■ **EXERCISE DETAILS**
After locating the line that contains "Calculations on carbon" in the records below, write out exactly that line and each line after it through the one that contains "AlFeBi2O6, R3, WC, doubtful: it", and nothing else.

(Saved entries)
━━━━━━━━━━

Calculated properties

Calculations on carbon replacing oxygen in baddeleyite (O₂Zr) (C1-symmetric defect at the 4-fold O site, q = -2) with RPBE at r²SCAN's lattice yield an average distance between the defect C atom and 4 neighboring Zr atoms of 2.134 Å.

DFT results

Compound, Space group, Functional, Remark, Heat of formation [eV per atom], experimental value
Mg2SeSO2, R3m, AM05, -, -1.1, -
AlFeBi2O6, R3, WC, doubtful: it includes the strain energy of another functional's geometry, -1.7, -
berlinite (AlPO4), -, SevenNet-0 (machine-learned potential), -, -2.7, "formation enthalpy -1734 kJ/mol (hexagonal, 298.15 K)"
RuCo7, Cmm2, DFT (PBEsol), doubtful: it includes the strain energy of another functional's geometry, 0.1, -
Ba2STe, R-3m, PET-OMat-S (machine-learned potential), -, -1.9, -
Ti3SnO4, Imm2, DFT (PBEsol), -, -2.2, -
Cd7MgS6Se2, P3m1, r2SCAN meta-GGA, -, -0.9, -
HfNbN2, Imma, DFT (PBEsol), -, -1.6, -
Ca3AsPO7, I4mm, PBE+D3(BJ), -, -2.2, -
Bi2ScYO6, R3, DFT (PBEsol), -, -2.4, -
In4As3Sb, Amm2, PET-OMat-S (machine-learned potential), -, -0.2, -
MoTi2GeSi5, Cm, DFT (PBEsol), -, -0.5, -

First-principles data

## (110) half-Heusler ScNiBi surface, slab thickness = 4.4 Å
HSE06 hybrid DFT results
computed band gap: 0.80 eV

## monoclinic NbMn2S6 (C2/m), freestanding sheet, 1L nanosheet
r2SCAN+rVV10 results
computed band gap: 0.00 eV

## In3Al2P5 (Cm), (010) surface, 6.1 Å film
HSEsol results
computed band gap: 1.27 eV
experiment: In3Al2P5 (alloy, P63mc): band gap = 2.23 eV (nanostructure, 300 K, photoluminescence)

## Sc2Ni2Zn, slab model of the (010) surface, ca. 8 Å thick, in the ordered crystal's own setting, outermost Ni sites occupied by Co
r2SCAN meta-GGA results
computed band gap: 0.00 eV

## YAg2In, slab model of the (110) surface, ~10 Å thick, outermost Ag replaced by Cd
HSE06 hybrid DFT results
computed band gap: 0.00 eV

## orthorhombic YbCoNiSi2 (F222)
HSEsol results
computed band gap: 0.00 eV

## Hf2Zr7 (P-62m), (10-10) surface, 22.4 Å film
HSE12s results
computed band gap: 0.00 eV

## Sc2NiAg (P4/mmm), (110) surface, 9.0 Å film
DFT (PBEsol) results
computed band gap: 0.00 eV

## (10-10) hexagonal Ti2Cu3Al surface (P63/mmc), slab thickness = 4.3 Å
r2SCAN meta-GGA results
computed band gap: 0.00 eV

## tetragonal Zr4In2N (I41/amd)
OFR2 results
computed band gap: 0.00 eV

## Ta3WRu2 (Imma), (001) surface, 13.4 Å film
DFT (PBEsol) results
computed band gap: 0.00 eV

## NpTe (Pm-3m), (110) surface, 10.4 Å film
DFT (PBEsol) results
computed band gap: 0.00 eV

## hexagonal CaSb (P63/mmc)
HSE06 hybrid DFT results
computed band gap: 0.00 eV

## WPd5Cu4 (P4/mmm), (110) surface, 7.9 Å film
HSE06 hybrid DFT results
computed band gap: 0.00 eV

## RbMgAgTe2, slab model of the (100) surface, ~9 Å thick, outermost Te replaced by Se
N12-SX results
computed band gap: 2.02 eV

## NiCu2 (P-3m1), (0001) surface, 12.2 Å film
HSE12s results
computed band gap: 0.00 eV

## (001) monoclinic Li2Ta3N5 surface (C2/m), slab thickness = 9.6 Å
r2SCAN meta-GGA results
computed band gap: 0.00 eV

## rhombohedral PbBi2S4 (R-3m), freestanding sheet, 2-layer
HISS+SOC results
computed band gap: 0.97 eV

## orthorhombic LaAlO3 (Imma)
DFT (PBEsol) results
computed band gap: 3.73 eV
experiment: LaAlO3 (perovskite, R-3c): band gap = 5.6 eV

## SrCa4Au2, slab model of the (001) surface, ca. 8 Å thick, in the ordered crystal's own setting, outermost Ca sites occupied by Mg
HSE06 hybrid DFT results
computed band gap: 0.00 eV

## (10-10) trigonal ScAg2InO4 surface (P-3m1), slab thickness = 11.2 Å
HSE12s results
computed band gap: 2.17 eV

## SrMgZn2F8 (Cmmm)
vdW-DF3-opt1 results
computed band gap: 4.66 eV

## (100) orthorhombic AgCu5 surface (Cmmm), slab thickness = 10.9 Å
HISS results
computed band gap: 0.00 eV

## rhombohedral HfBiTe (R-3m)
r2SCAN+D3(BJ) results
computed band gap: 0.00 eV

━━━━━━━━━━

■ **OUTPUT BELOW**
Calculations on carbon replacing oxygen in baddeleyite (O₂Zr) (C1-symmetric defect at the 4-fold O site, q = -2) with RPBE at r²SCAN's lattice yield an average distance between the defect C atom and 4 neighboring Zr atoms of 2.134 Å.

DFT results

Compound, Space group, Functional, Remark, Heat of formation [eV per atom], experimental value
Mg2SeSO2, R3m, AM05, -, -1.1, -
AlFeBi2O6, R3, WC, doubtful: it includes the strain energy of another functional's geometry, -1.7, -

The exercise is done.